October 27: Saint Evaristus, Pope
The Fifth Bishop of Rome
Evaristus is traditionally regarded as the fifth Bishop of Rome, the direct successor of Saint Clement I, according to the episcopal lists handed down by Irenaeus of Lyons and Eusebius of Caesarea. In some variants of these lists, where Anacletus/Cletus is placed after Clement, Evaristus appears as his immediate successor.
Eusebius of Caesarea, in his Historia Ecclesiastica (III, 34), dates the beginning of Evaristus’s pontificate to the year 99, lasting eight years; however, in the Chronicon (year 108), he mentions nine years.
The Liberian Catalogue (4th century) calls him “Aristus” and places his episcopate from 96 to 108, for a total of thirteen years, seven months, and two days.
The Liber Pontificalis (no. 6) repeats these dates but states that Evaristus governed the Church for nine years, ten months, and two days.
The sources therefore agree on a chronology between 96 and 108 AD, though they differ on the exact duration of his pontificate.
The Liber Pontificalis provides some biographical details, although they lack verifiable historical foundation:
Evaristus is said to have been of Greek origin, the son of a Jew named Judah from Bethlehem.

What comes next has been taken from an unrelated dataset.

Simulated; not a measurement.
{"formula": "Fr4BiSbCl12", "space_group": "P4/mmm", "property": "Mössbauer parameters", "of": {"nucleus": "121Sb"}, "method": {"name": "r²SCAN+rVV10", "program": "dft", "known_error": "In our tests its isomer shifts missed 16 measured ones by 0.5 mm/s on average, and its quadrupole couplings missed 83 measured ones of various elements, three of them Sb's, by 10% in the median."}, "notes": ["The parameters are for atoms at rest. Velocities are for the γ ray of 37.13 keV. The coupling is eQVzz, for the ground level's tabulated quadrupole moment Q of −543 mb (Stone, IAEA, INDC(NDS)-0833, 2021).", "The isomer shift is against InSb, from the density at the nucleus by a straight line that is fitted to the measured shifts of 16 sites. In our tests that line put InSb itself at +0.47 mm/s, and not at zero. How well it ranks similar crystals hasn't been tested.", "Spin–orbit coupling is left out, which can move the gradients at and beside Bi and Sb. In our tests it moved some heavy elements' by next to nothing, and Bi's in Bi₂Se₃ by over half.", "The remaining notes are on the crystal's structure and ground state.", "Nearly all the compounds of Fr from which the hull is built are copies of like elements' compounds, so a missing competing phase is likelier than usual."], "caution": "The crystal's structure or ground state is in some doubt; see the notes after the results.", "structure": {"cell": {"a": 7.519, "c": 10.264}, "sites": [["Fr", "4i", 0, 0.5, 0.2339], ["Bi", "1a", 0, 0, 0], ["Sb", "1d", 0.5, 0.5, 0.5], ["Cl", "2g", 0, 0, 0.2656], ["Cl", "2h", 0.5, 0.5, 0.2669], ["Cl", "4j", 0.2545, 0.2545, 0], ["Cl", "4k", 0.2738, 0.2738, 0.5]], "relaxed_in": "r²SCAN+rVV10", "starting_structure": "a guess, made by putting other elements into another crystal's structure, with its cell estimated from like compounds, by learned potentials and a fit to DFT's volumes"}, "values": {"sites": {"Sb": {"isomer_shift_mm_per_s": 4.26, "quadrupole_coupling_mm_per_s": 0.78, "Vzz_1e21_V_per_m2": -1.77, "asymmetry": 0, "Vzz_axis": "along c (towards a neighbouring Cl)"}}}, "ground_state": {"method": "r²SCAN+rVV10", "program": "dft", "energy_above_hull_meV_per_atom": 0, "magnetic_order": "none"}, "notes_on_the_results": {"notes": ["By Löwdin's projections, Sb's valence shell holds 1.29 s and 2.19 p electrons, of which the p orbital along the axis of Vzz holds 0.73 electrons, and the two across it 0.73 each on average. These counts move charge from anions to cations, so they compare only between sites with like neighbours, and to about 0.03 electron. In our tests an imbalance of under 0.2 electron followed the gradient poorly. In a few test crystals an s electron was worth about −19 mm/s of shift, and a p electron +1.", "The remaining notes are on the crystal's structure and ground state.", "Spin–orbit coupling narrows the gap in r²SCAN+rVV10 little, if at all. In our tests on such compounds of Pb, Bi or Po, that gap was typically 20 to 30% narrower than HSE06's, which may itself be too wide."]}, "run_times": {"this_property": ["r²SCAN+rVV10 single point with electric field gradients (18 atoms, 64 k-points): 53 s on 4 vCPUs (Intel Xeon).", "r²SCAN+rVV10 single point (18 atoms, 64 k-points): 70 s on 4 vCPUs (Intel Xeon).", "Together these used 8.2 vCPU-minutes."]}}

He is said to have died a martyr on October 27 and to have been buried near the tomb of Saint Peter in the Vatican cemetery.
He supposedly distributed the tituli (the first parish churches) of Rome among the presbyters, ordained seven deacons charged with “watching over” the Bishop during the recitation of the liturgy, and held three ordinations in which he consecrated 17 presbyters, 2 deacons, and 15 bishops.
The passage in the Liber Pontificalis referring to deacons who “watch over the Bishop” would not concern the act of preaching a homily but rather the liturgical recitation of the Preface and the Canon of the Mass. Their duty would thus have been to ensure the orthodoxy of the text being recited—especially during a period in the Church’s history when the liturgical formula had not yet been definitively fixed and there was a risk of theological errors.